The Labor and Freedom Alliance of four parties formally announced their support for Kemal Kılıçdaroğlu, the main rival of incumbent President Recep Tayyip Erdoğan, for the May 14 elections.
The alliance is led by the Peoples’ Democratic Party (HDP), which will enter the race under the name Green Left Party (YSP) in the parliamentary elections. The HDP is known for its intricate ties to the PKK terrorist group.
In a statement on Friday, the alliance said they were "indebted to future generations" and had to "fulfill their historical duty in this turning point in Turkish politics," the statement said. It called on its supporters to vote for the alliance’s lawmakers in the parliamentary vote and Kılıçdaroğlu in the presidential elections.
By refusing to field a candidate of its own, the HDP threw its tacit support behind Kılıçdaroğlu last month.
"We will vote for a presidential candidate who objects to the oppression of the Kurds," local media quoted HDP co-leader Pervin Buldan earlier this month.
A top official from Kılıçdaroğlu’s Republican People’s Party (CHP) recently confessed to the collaboration between Kılıçdaroğlu and the HDP, thus by association with the PKK, which keeps a stronghold in the Qandil Mountains in northern Iraq from where it devises and launches attacks on Türkiye, as well as nearby cities and towns.
Sezgin Tanrıkulu, parliamentary candidate for the CHP from the Diyarbakır province, claimed that the election promises of the Nation Alliance, his party formed with five other parties, match with a declaration the HDP released two years ago.
In an 11-item statement titled "Document of Attitude" and dubbed the "Betrayal Declaration" in 2021, the party outlined its promises of social, economic, and most notably, administrative change, namely the removal of the current presidential system of governance, something the opposition bloc has based its election road map on. "We have a joint text that includes 2,400 items under which the leaders of the six parties have signed.

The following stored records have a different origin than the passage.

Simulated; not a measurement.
{"series": "Adsorption of the hydrides of Si, P, S and Cl on Si(100)-(2×1), with one NH₂ and one H on each dimer, and every NH₂ on the same side of the row", "what_changes": "the element", "about": "These values are gathered from the members' own records, and the series may have further members that aren't given here. A pair of members is compared in the methods that have both. The methods disagree on it if two put it in opposite orders, each by more than any stated margin, and it's otherwise too close to tell if one is within that margin. Signs are counted likewise. A percentage is null where the mean size is within the margin. Agreement between methods doesn't show that they're right.", "quantities": [{"quantity": "adsorption energy, in eV", "methods_and_checks": ["Plane-wave PAW DFT, with one adsorbate in a periodic slab's cell. A learned potential proposed the poses, r²SCAN+rVV10 relaxed the best, and the other functionals took its lowest structure, which they relaxed again on metals and left as it was elsewhere, so another form may be lower in them. Each value is for the lowest structure found in which the adsorbate stays whole, counted from the clean slab and the free adsorbate, and is negative for binding. A member that reacted in every start has no such value, and is missing. Reactions weren't searched for and no barrier was calculated, so a member with no remark on a lower product may be only metastable too. Members can also differ in their cell, as each one's coverage shows, and unlike surfaces in their slab's thickness and in how fully they're ended."], "members": [{"member": "SiH4", "note": "0.8 per nm²; no bond to the surface; its class is unchecked against measurements", "r²SCAN+rVV10": -0.2, "rev-vdW-DF2": -0.19, "RPBE-D3": -0.18, "HSE06-D3": -0.27, "ωB97M-V": -0.25}, {"member": "PH3", "note": "0.8 per nm²; no bond to the surface; its class is unchecked against measurements", "r²SCAN+rVV10": -0.21, "rev-vdW-DF2": -0.21, "RPBE-D3": -0.2, "HSE06-D3": -0.28, "ωB97M-V": -0.24}, {"member": "H2S", "note": "0.8 per nm²; hydrogen-bonded; its class is unchecked against measurements", "r²SCAN+rVV10": -0.34, "rev-vdW-DF2": -0.33, "RPBE-D3": -0.35, "HSE06-D3": -0.39, "ωB97M-V": -0.29}, {"member": "HCl", "note": "0.8 per nm²; no bond to the surface; the search also met a lower product of a reaction, at -0.91 eV in r²SCAN+rVV10; its class is unchecked against measurements", "r²SCAN+rVV10": -0.25, "rev-vdW-DF2": -0.24, "RPBE-D3": -0.23, "HSE06-D3": -0.28, "ωB97M-V": -0.22}], "agreement": {"margin": 0.05, "all methods": {"on_each_member's_sign": {"agree": 4, "disagree": 0}, "on_each_pair's_order": {"agree": 1, "disagree": 0, "too_close_to_tell": 5}}, "rev-vdW-DF2 against r²SCAN+rVV10": {"on_each_member's_sign": {"agree": 4, "disagree": 0}, "on_each_pair's_order": {"agree": 3, "disagree": 0, "too_close_to_tell": 3}, "mean_difference": 0.0075, "mean_absolute_difference_as_percent_of_the_mean_size": 3.0, "mean_absolute_difference_in_changes_between_members_as_percent_of_their_mean_size": 6.5}, "RPBE-D3 against r²SCAN+rVV10": {"on_each_member's_sign": {"agree": 4, "disagree": 0}, "on_each_pair's_order": {"agree": 3, "disagree": 0, "too_close_to_tell": 3}, "mean_difference": 0.01, "mean_absolute_difference_as_percent_of_the_mean_size": 6.0, "mean_absolute_difference_in_changes_between_members_as_percent_of_their_mean_size": 21.7}, "HSE06-D3 against r²SCAN+rVV10": {"on_each_member's_sign": {"agree": 4, "disagree": 0}, "on_each_pair's_order": {"agree": 3, "disagree": 0, "too_close_to_tell": 3}, "mean_difference": -0.055, "mean_absolute_difference_as_percent_of_the_mean_size": 22.0, "mean_absolute_difference_in_changes_between_members_as_percent_of_their_mean_size": 30.4}, "ωB97M-V against r²SCAN+rVV10": {"on_each_member's_sign": {"agree": 4, "disagree": 0}, "on_each_pair's_order": {"agree": 1, "disagree": 0, "too_close_to_tell": 5}, "mean_difference": 0.0, "mean_absolute_difference_as_percent_of_the_mean_size": 16.0, "mean_absolute_difference_in_changes_between_members_as_percent_of_their_mean_size": 78.3}}}]}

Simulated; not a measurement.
{"formula": "Mn7V5O16", "space_group": "P2_1/c", "property": "electric field gradients and quadrupole couplings", "method": {"name": "r²SCAN+U (U = 1.7 eV on Mn and 1 eV on V)", "program": "dft", "known_error": "In our tests on 74 crystals, none a known magnet or with a U, 83 quadrupole couplings lay typically 10% from the measured ones, but small ones can be far off, and in four salts with nearly degenerate d orbitals Fe's Mössbauer splittings were mostly 1.6 to 3 times too large."}, "notes": ["The gradients are for atoms at rest. Vzz is the tensor's principal value of largest size. A coupling is the size of eQVzz/h, for the isotope's tabulated quadrupole moment Q (Stone, IAEA, INDC(NDS)-0833, 2021). A site's number counts its element's sites in the structure's order.", "The gradients are those of the magnetic state, whose order, uneven filling of the orbitals or slight distortion can give a site a gradient or an asymmetry that the structure's symmetry forbids. Where it makes a site's atoms differ, the largest is given. An NQR line leaves out the hyperfine field of that order, which would split it.", "The remaining notes are on the crystal's structure and ground state.", "The crystal's structure is within 0.1 Å of space group Pnnm.", "In our tests on oxides, the gap in r²SCAN with a U missed measured ones by 0.5 eV on average, and was about as often too wide as too narrow.", "r²SCAN+U can choose the wrong magnetic order, or give one to a crystal that really has none.", "With a U, an order of the d orbitals can distort a crystal far more than it really does."], "caution": "Some of these results are doubtful; see the notes after them.", "values": {"sites": {"Mn1": {"Vzz_1e21_V_per_m2": -2.71, "asymmetry": 0.97, "isotope": "55Mn", "quadrupole_coupling_size_MHz": 21.6, "highest_NQR_line_MHz": 5.75}, "Mn2": {"Vzz_1e21_V_per_m2": -3.37, "asymmetry": 0.71, "isotope": "55Mn", "quadrupole_coupling_size_MHz": 26.9, "highest_NQR_line_MHz": 7.47}, "Mn3": {"Vzz_1e21_V_per_m2": -0.98, "asymmetry": 0.46, "isotope": "55Mn", "quadrupole_coupling_size_MHz": 7.81, "highest_NQR_line_MHz": 2.26}, "Mn4": {"Vzz_1e21_V_per_m2": -0.99, "asymmetry": 0.47, "isotope": "55Mn", "quadrupole_coupling_size_MHz": 7.94, "highest_NQR_line_MHz": 2.29}, "V1": {"Vzz_1e21_V_per_m2": -9.31, "asymmetry": 0.25, "Vzz_axis": "at 67° to its shortest bond (to O)", "isotope": "51V", "quadrupole_coupling_size_MHz": 11.7, "highest_NQR_line_MHz": 2.49}, "V2": {"Vzz_1e21_V_per_m2": -7.51, "asymmetry": 0.3, "Vzz_axis": "at 75° to its shortest bond (to O)", "isotope": "51V", "quadrupole_coupling_size_MHz": 9.45, "highest_NQR_line_MHz": 2.01}, "V3": {"Vzz_1e21_V_per_m2": -7.44, "asymmetry": 0.35, "Vzz_axis": "at 68° to its shortest bond (to O)", "isotope": "51V", "quadrupole_coupling_size_MHz": 9.35, "highest_NQR_line_MHz": 1.98}, "O1": {"Vzz_1e21_V_per_m2": -2.01, "asymmetry": 0.39, "isotope": "17O", "quadrupole_coupling_size_MHz": 1.25, "highest_NQR_line_MHz": 0.363}, "O2": {"Vzz_1e21_V_per_m2": 3.4, "asymmetry": 0.39, "isotope": "17O", "quadrupole_coupling_size_MHz": 2.11, "highest_NQR_line_MHz": 0.614}, "O3": {"Vzz_1e21_V_per_m2": 0.76, "asymmetry": 0.65, "isotope": "17O", "quadrupole_coupling_size_MHz": 0.472, "highest_NQR_line_MHz": 0.132}, "O4": {"Vzz_1e21_V_per_m2": 1.76, "asymmetry": 1.0, "isotope": "17O", "quadrupole_coupling_size_MHz": 1.09, "highest_NQR_line_MHz": 0.288}, "O5": {"Vzz_1e21_V_per_m2": -1.75, "asymmetry": 0.35, "isotope": "17O", "quadrupole_coupling_size_MHz": 1.08, "highest_NQR_line_MHz": 0.317}, "O6": {"Vzz_1e21_V_per_m2": -2.29, "asymmetry": 0.54, "isotope": "17O", "quadrupole_coupling_size_MHz": 1.42, "highest_NQR_line_MHz": 0.404}, "O7": {"Vzz_1e21_V_per_m2": -1.96, "asymmetry": 0.41, "isotope": "17O", "quadrupole_coupling_size_MHz": 1.21, "highest_NQR_line_MHz": 0.353}, "O8": {"Vzz_1e21_V_per_m2": -2.45, "asymmetry": 0.42, "isotope": "17O", "quadrupole_coupling_size_MHz": 1.52, "highest_NQR_line_MHz": 0.441}}}, "structure": {"cell": {"a": 5.964, "b": 11.833, "c": 10.667, "beta": 123.81}, "sites": [["Mn", "2a", 0, 0, 0], ["Mn", "4e", 0.0051, 0.2491, 0.0022], ["Mn", "4e", 0.3819, 0.6279, 0.8817], ["Mn", "4e", 0.3827, 0.1244, 0.8813], ["V", "2c", 0, 0, 0.5], ["V", "4e", 0.0091, 0.1246, 0.2544], ["V", "4e", 0.4935, 0.6243, 0.2454], ["O", "4e", 0.2022, 0.6223, 0.4841], ["O", "4e", 0.2091, 0.1315, 0.4843], ["O", "4e", 0.2278, 0.5082, 0.2302], ["O", "4e", 0.23, 0.6277, 0.0119], ["O", "4e", 0.2444, 0.1233, 0.0209], ["O", "4e", 0.2445, 0.7338, 0.248], ["O", "4e", 0.2545, 0.0122, 0.2516], ["O", "4e", 0.2537, 0.236, 0.2503]], "relaxed_in": "r²SCAN+U (U = 1.7 eV on Mn and 1 eV on V)", "starting_structure": "a calculated one from the Materials Project"}, "ground_state": {"method": "r²SCAN+U", "program": "dft", "energy_above_hull_meV_per_atom": 12, "magnetic_order": "antiferromagnetic"}, "notes_on_the_results": {"notes": ["By Löwdin's projections, V1's d orbitals hold 3.29 electrons, and dxy + dx²−y² − (dxz + dyz)/2 − dz² is −0.60, with z along the axis of Vzz; V2's d orbitals hold 3.28 electrons, and dxy + dx²−y² − (dxz + dyz)/2 − dz² is −0.61, with z along the axis of Vzz; V3's d orbitals hold 3.28 electrons, and dxy + dx²−y² − (dxz + dyz)/2 − dz² is −0.58, with z along the axis of Vzz. These counts move charge from anions to cations, so they compare only between sites with like neighbours, and to about 0.03 electron. A positive imbalance makes Vzz more positive, but uneven p orbitals, which aren't counted, often outweigh it.", "Where the asymmetry is near 1, Vzz's sign and axis say little.", "The remaining notes are on the crystal's structure and ground state.", "The crystal's relaxation began in space group Pnnm with 56 atoms in the primitive cell, and didn't keep that symmetry.", "Against the structure on which the magnetic orders were first compared, the lowest one's relaxation shifts atoms by up to 0.08 Å.", "The electrons with a U may settle in several states, and this is the lowest that a search found in this cell."]}, "run_times": {"this_property": ["r²SCAN+U single point with electric field gradients (56 atoms, 80 k-points, spin-polarised): 7.6 min on 16 vCPUs (Intel Xeon).", "r²SCAN+U single point (56 atoms, 80 k-points, spin-polarised): 16 min on 16 vCPUs (Intel Xeon).", "Together these used 6.2 vCPU-hours."]}}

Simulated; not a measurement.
{"formula": "LiSr4Rh3H12", "space_group": "Im-3m", "property": "relaxed structure and formation energy", "method": {"name": "r²SCAN", "program": "dft", "known_error": "On compounds other than oxides and halides in our tests, it missed measured formation enthalpies by 0.06 eV per atom and volumes by 1.6% on average. Its competing phases and elements may have used any of our builds. Put on one zero, their energies agreed within 0.13 meV per atom in nine of ten, but about one magnetic run in fifty ended in another state."}, "notes": ["A learned potential took the relaxation's first steps, and DFT finished it. No distortion of lower symmetry was looked for, except any that an order of spins or orbitals brings, so the crystal may be unstable against one.", "The hull is built from a list of measured and predicted phases of these elements, in the same method. Most of those were relaxed by a learned potential and then loosely by DFT, which in a few left the potential's cell as it was.", "In our tests the cohesive energies of 22 transition metals missed by 0.4 eV per atom on average, and a compound carries its elements' errors in proportion.", "The states at the Fermi level are averaged over about 0.1 eV.", "The formation energy leaves out zero-point energy, which matters with so much hydrogen.", "A label such as H1 counts that element's sites, in the structure's order.", "The formation energy is relative to bcc Li, fcc Sr (ferromagnetic in r²SCAN, unlike the real metal; the moments lower that metal by about 8 meV per Sr atom), fcc Rh and H₂ molecules.", "Our list of phases has no other structure of this formula, so none was compared."], "structure": {"cell": {"a": 7.589}, "sites": [["Li", "2a", 0, 0, 0], ["Sr", "8c", 0.25, 0.25, 0.25], ["Rh", "6b", 0, 0.5, 0.5], ["H", "12d", 0.25, 0, 0.5], ["H", "12e", 0.269, 0, 0]], "relaxed_in": "r²SCAN", "before_relaxation": {"source": "a calculated one from the Alexandria database", "space_group": "Im-3m", "cell": {"a": 7.599}, "sites": [["Li", "2a", 0, 0, 0], ["Sr", "8c", 0.25, 0.25, 0.25], ["Rh", "6b", 0, 0.5, 0.5], ["H", "12d", 0.25, 0, 0.5], ["H", "12e", 0.2669, 0, 0]]}}, "values": {"formation_energy_eV_per_atom": -0.612, "energy_above_hull_meV_per_atom": 19, "cohesive_energy_eV_per_atom": 3.27, "band_gap_eV": 0.0, "states_at_fermi_level_per_eV_per_atom": 0.22, "unenhanced_sommerfeld_coefficient_mJ_per_K2_per_mol_of_atoms": 0.52, "density_g_per_cm3": 5.15, "volume_Å3_per_atom": 10.93, "magnetic_order": "none", "dimensions_of_bonding": 3, "is_polar": false, "nearest_neighbours_Å": {"Rh–H": 1.75, "Li–H": 2.04, "Sr–H": 2.68}, "neighbours": {"Li": "6 H at 2.04 Å [LiH₆ octahedron]", "Sr": "12 H (6 at 2.68 and 6 at 2.69 Å) [SrH₁₂ cuboctahedron]", "Rh": "6 H (2 at 1.75 and 4 at 1.90 Å) [RhH₆ octahedron]", "H1": "2 Rh at 1.90 Å (180° apart) and 4 Sr at 2.68 Å", "H2": "1 Rh at 1.75 Å, 1 Li at 2.04 Å and 4 Sr at 2.69 Å"}, "shortest_distances_of_other_pairs_Å": {"Li–Sr": 3.29, "Sr–Rh": 3.29, "Li–Rh": 3.79, "Sr–Sr": 3.79, "Rh–Rh": 3.79}, "lowest_mixture_of_other_formulas": [{"formula": "Sr4Rh3H12", "space_group": "Im-3m", "share_of_atoms": 0.605, "formation_energy_eV_per_atom": -0.655, "structure_is_by_analogy": true}, {"formula": "Sr2RhH5", "space_group": "I4mm", "share_of_atoms": 0.291, "formation_energy_eV_per_atom": -0.667, "structure_is_from": "the Materials Project"}, {"formula": "Li4RhH4", "space_group": "I4/m", "share_of_atoms": 0.082, "formation_energy_eV_per_atom": -0.456, "structure_is_from": "the Materials Project"}, {"formula": "Li3Rh2", "space_group": "P4_132", "share_of_atoms": 0.023, "formation_energy_eV_per_atom": -0.186, "structure_is_from": "our own calculations"}], "energy_above_that_mixture_meV_per_atom": 19}, "notes_on_the_results": {"notes": ["Through its 6 H, Li shares faces with 8 Sr, and corners with 6 Rh. Through its 12 H, Sr shares faces with 2 Li, 6 Sr and 6 Rh, and corners with 12 Sr. Through its 6 H, Rh shares faces with 8 Sr, and corners with 2 Li and 4 Rh (Rh–H–Rh 180°).", "No lower state came from starting with parallel or opposed spins."]}, "run_times": {"relaxation_and_ground_state": ["The learned potential PET-MAD, first guess at the structure, which DFT may not use (20 atoms): 7 s on 4 vCPUs (AMD EPYC).", "r²SCAN single point, 5 runs (20 atoms): from 9 s (6×6×6 k-mesh, light settings) to 17 s (6×6×6 k-mesh, spin-polarised, light settings) on 4 vCPUs (Intel Xeon), summing to 68 s.", "r²SCAN single point, 3 runs (spin-polarised, light settings): from 5 s (20 atoms, 6×6×6 k-mesh) to 18 s (40 atoms, 108 k-points) on 16 vCPUs, summing to 34 s.", "r²SCAN relaxation (20 atoms, 6×6×6 k-mesh, 4 steps): 7 s on 16 vCPUs (Intel Xeon).", "r²SCAN single point with band energies (20 atoms, 6×6×6 k-mesh, bands at 50 k-points): 6 s on 16 vCPUs (Intel Xeon).", "Together these used 18 vCPU-minutes."]}}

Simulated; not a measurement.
{"formula": "Ti2PdCuGa2", "space_group": "P-6m2", "property": "orbital make-up of the electronic states", "method": {"name": "r²SCAN, with Löwdin's projections of the states", "program": "our DFT code", "known_error": "In our tests on 61 crystals, our DFT code and VASP agreed within 0.05 eV on a centre and 1 point on a share nine times in ten, but another choice of orbitals often changes a share by 10 to 60% of itself, and typically moves a centre by 0.1 eV, or by 0.3 for an early metal's d and 0.7 for a metal's p."}, "notes": ["Our DFT code projects the states on free atoms' orbitals, made orthogonal by Löwdin's method, and our own script averages over energy, so counts and shares are approximate.", "A shell's centre is the mean energy of the middle 80% of its filled states, over all its element's atoms, and its marks are the means around their 10% and 90% points. Its count includes its share of the bonds, so a formally empty shell has one too.", "Energies are from the Fermi level, and states are counted down to −12 eV, or −17 for Ti 3d, Ga 4s and Ga 4p. A shell may have gaps between its marks, so its centre is a mean and needn't be a level. Weight in a distant band can pull a mark far out, and the centre too.", "Densities of states are of both spins, and are converged to about 5%, except beside narrow peaks and in dips. Those at the Fermi level are averaged over about 0.1 eV, so beside a steep edge they take in its tail.", "The rest of the states lies in shells that aren't named, such as most elements' outer s, or in no orbital, as between the atoms. Most metals' empty p shells aren't projected on, so their neighbours' counts and shares take in part of that weight.", "The remaining notes are on the crystal's structure and ground state.", "r²SCAN can give a metal moments that are too large, or that the real one lacks, and can choose the wrong order."], "caution": "The crystal's structure or ground state is in some doubt; see the notes after the results.", "structure": {"cell": {"a": 4.276, "c": 5.657}, "sites": [["Ti", "2g", 0, 0, 0.2483], ["Pd", "1c", "1/3", "2/3", 0], ["Cu", "1f", "2/3", "1/3", 0.5], ["Ga", "1d", "1/3", "2/3", 0.5], ["Ga", "1e", "2/3", "1/3", 0]], "relaxed_in": "r²SCAN", "starting_structure": "a calculated one from the Open Quantum Materials Database"}, "values": {"filled_shells": {"Ti 3d": {"electrons_per_atom": 2.8, "centre_eV": -1.8, "lower_mark_eV": -5.1, "upper_mark_eV": -0.3}, "Pd 4d": {"electrons_per_atom": 9.2, "centre_eV": -3.99, "lower_mark_eV": -5.4, "upper_mark_eV": -2.3}, "Cu 3d": {"electrons_per_atom": 9.7, "centre_eV": -3.54, "lower_mark_eV": -4.3, "upper_mark_eV": -2.6}, "Ga 4s": {"electrons_per_atom": 1.2, "centre_eV": -7.0, "lower_mark_eV": -8.9, "upper_mark_eV": -2.3}, "Ga 4p": {"electrons_per_atom": 2.7, "centre_eV": -3.0, "lower_mark_eV": -6.0, "upper_mark_eV": -0.7}}, "states_at_the_fermi_level_per_eV_per_atom": 0.41, "mean_states_per_eV_per_atom_in_ranges_from_the_fermi_level": {"−1.5 to 0 eV": 0.64, "−0.3 to 0 eV": 0.51, "0 to 0.3 eV": 0.45, "0 to 1.5 eV": 0.81}, "shares_at_the_fermi_level_percent": {"Ti 3d": 62, "Ga 4p": 20, "Pd 4d": 7, "Cu 3d": 5, "Ga 4s": 1, "the rest": 5}, "states_at_the_fermi_level_per_eV_per_atom_of_its_element": {"Ti 3d": 0.77, "Pd 4d": 0.16, "Cu 3d": 0.13, "Ga 4s": 0.011, "Ga 4p": 0.24}}, "ground_state": {"method": "r²SCAN", "program": "our DFT code", "energy_above_hull_meV_per_atom": 16, "magnetic_order": "ferromagnetic", "kind_of_order_is_decided_in_this_method": false}, "notes_on_the_results": {"notes": ["Within 1.5 eV of the Fermi level the density of states, per eV and atom and averaged over about 0.1 eV, is highest (1.11) at +0.80 eV. Within 1.5 eV of the Fermi level it is lowest (0.41) at −0.05 eV.", "The remaining notes are on the crystal's structure and ground state.", "The magnetic order is undecided, since the lowest states are too close to rank with confidence."]}, "run_times": {"this_property": ["Our DFT code, r²SCAN single point with density of states (6 atoms, 700 k-points, 3,888-point k-mesh for the density of states, spin-polarised): 43 s on 16 vCPUs (AMD EPYC)."]}}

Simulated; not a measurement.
{"material": "amorphous Si₀.₆Hf₀.₄O₁.₂₂N₀.₅₂ on 4H-SiC", "family": "amorphous insulators on GaN and silicon carbide", "design": {"channel": "4H-SiC", "host": "Si", "guest": "Hf", "share": 0.4, "nitrogen": 0.3}, "what": "band alignment of amorphous Si₀.₆Hf₀.₄O₁.₂₂N₀.₅₂ on 4H-SiC(0001)", "method": "The line-up is the mean of 10 stacks in r²SCAN, and the insulator's edges are the median of 6 vibrating cells in dielectric-dependent PBE0. All were quenched with the learned potential PET-MAD. The channel's edges are HSE06's, with spin–orbit coupling. The code is our DFT code, but for the channel's lattice and spin–orbit shift and the permittivity, which are VASP's. The interfaces are abrupt, with no interlayer. A stack has a gap if r²SCAN gives it over 0.3 eV at its one k-point. The others are averaged in, and the barriers are unsound if they are the majority. The optical permittivity is from r²SCAN in VASP.", "check_against_measurements": {"summary": "Barriers for holes were compared with 18 photoemission values from three groups, mostly of simple oxides on GaN. A change of insulator within one group's values was 0.63 eV off, against 1.03 eV for predicting no change, but among the metal oxides alone it was hardly better than predicting no change. Barriers for electrons failed the same check (1.6 eV off, no better than no change), and oxynitrides, the interface's own dipole and the other properties are unchecked.", "properties": {"barrier for holes": {"bar": "missed, with an error in a change of 0.63 eV, where 0.5 was allowed and predicting no change gives 1.03", "least_change_taken_as_resolved": "0.65 eV"}}, "failed": {"barrier for electrons": "an error in a change of 1.63 eV, against a bar of 0.50 and 1.60 for predicting no change"}}, "known_limit": "Against 12 measured cases on GaN and SiC, ten of this method's conduction edges were within about 0.8 eV, as often high as low. MgO's was about 3 eV too low, and that of an oxide of Al and Ti 1.5 eV too high. So a change in the barrier for electrons between insulators was no better than predicting none.", "caveats": ["By our own rule, a cell is partly crystallised if its cations' strongest Bragg peak is over half a perfect crystal's. Glassy ones have 0.15 to 0.4 of it, and some lie between.", "The hybrid's gaps of these glasses can miss those of real films by about 2 eV either way. Silica's is 9.9 eV against a measured 8.9 (Afanas'ev and Stesmans, 2000), and MgO's barriers on GaN are 2.3 eV for holes and 0.1 for electrons, against a measured 1.2 and 2.8 (Supardan and colleagues, 2019)."], "against_photoemission": "This very pair wasn't compared. In the check's SiO₂ on 4H-SiC, the insulator's conduction edge over the channel's valence edge is 0.13 eV above one group's measured value, and the barrier for holes is 0.88 eV above one group's measured value. Nitrogen moves the valence edge, and this design may miss by another amount.", "percent_of_stacks_with_a_gap": 100.0, "channel_gap_ev": 3.137, "values": {"electron_barrier_ev": 1.306, "hole_barrier_ev": 1.403, "insulator_gap_ev": 5.846, "density_g_cm3": 5.066, "optical_permittivity": 3.381}, "standard_errors_of_sampling": {"electron_barrier_ev": 0.146, "hole_barrier_ev": 0.146, "insulator_gap_ev": 0.084, "density_g_cm3": 0.055, "optical_permittivity": 0.036}, "partly_crystallised_but_counted_with_the_rest": {"stacks": "0 of 10", "cells_of_the_glass": "0 of 6"}, "definitions": "The barrier for holes is the channel's valence edge less the insulator's, and that for electrons is the insulator's conduction edge less the channel's. By our own rule, the glass's valence edge passes over one filled level for every 20 anions, which in oxides usually puts it 0.2 to 0.7 eV under the highest, and with nitrogen can put it further. Its conduction edge passes over up to as many empty levels that are spread over fewer than ten atoms.", "run_times": ["r²SCAN and HSE06 on the channel's crystal in our DFT code (8 atoms): 8 s on 16 vCPUs (Intel Xeon).", "melt, quench and vibrations of the glass with PET-MAD, 6 runs (115 atoms): 2,382 to 3,202 s each on 4 vCPUs (AMD EPYC).", "r²SCAN relaxation of the glass in our DFT code, 6 runs (115 atoms): 391 to 958 s each on 16 vCPUs (Intel Xeon).", "levels of the glass in our DFT code, once with HSE06 and twice with dielectric-dependent PBE0, 6 runs (115 atoms): 568 to 1,178 s each on 16 vCPUs (Intel Xeon).", "melt and quench of the insulator on the channel with PET-MAD, 10 runs (288 atoms): 1,034 to 2,048 s each on 16 vCPUs (AMD EPYC, Intel Xeon).", "r²SCAN relaxation of the stack in our DFT code, 10 runs (384 atoms): 244 to 732 s each on 16 vCPUs (Intel Xeon)."]}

Many points in this text overlap with the HDP’s declaration," Tanrıkulu said in remarks that sparked broad backlash. Many condemned the affiliation as "treason" for advocating scandalous goals like regional autonomy in Kurdish-majority cities, the release of jailed terrorists and ethnic identity cards under the pretext of "strong democracy."
The alliance between Kılıçdaroğlu and the PKK terrorists could indeed lead to an erosion of democratic rights for legitimizing the group’s so-called separatist agenda. Kılıçdaroğlu is said to have sought the HDP’s favor due to the party’s kingmaker status, as it enjoys more than 10% support.
On top of much criticism by rivals and partners alike for his rapprochement with the HDP, Kılıçdaroğlu has since garnered the praise of so-called PKK seniors Cemil Bayık, Murat Karayılan, Mustafa Karasu, Duran Kalkan, Bese Hozat, Helin Ümit, Sabri Ok and Remzi Kartal, as well.
All invariably claimed, "Our alliance must end the AK Party-MHP fascism," referring to the People’s Alliance, an election bloc headlined by Erdoğan’s ruling Justice and Development Party (AK Party) in partnership with the Nationalist Movement Party (MHP) and other smaller parties.
Erdoğan too strongly condemned the collusion numerous times and railed at his chief rival for equating Türkiye’s Kurdish population with the PKK by "conspiring" with the terrorists and resolutely underlined the difference between the two.
"Kılıçdaroğlu is only after seizing the post with terrorists’ support, but Türkiye is not a state of terrorism and terrorists will not find take root here," he declared in a recent speech.
The PKK is designated as a terrorist organization in the U.S., the European Union and Türkiye. It has been waging a bloody terrorist campaign against the country for four decades, attacking security personnel and civilians and massacring over 40,000 people since 1984.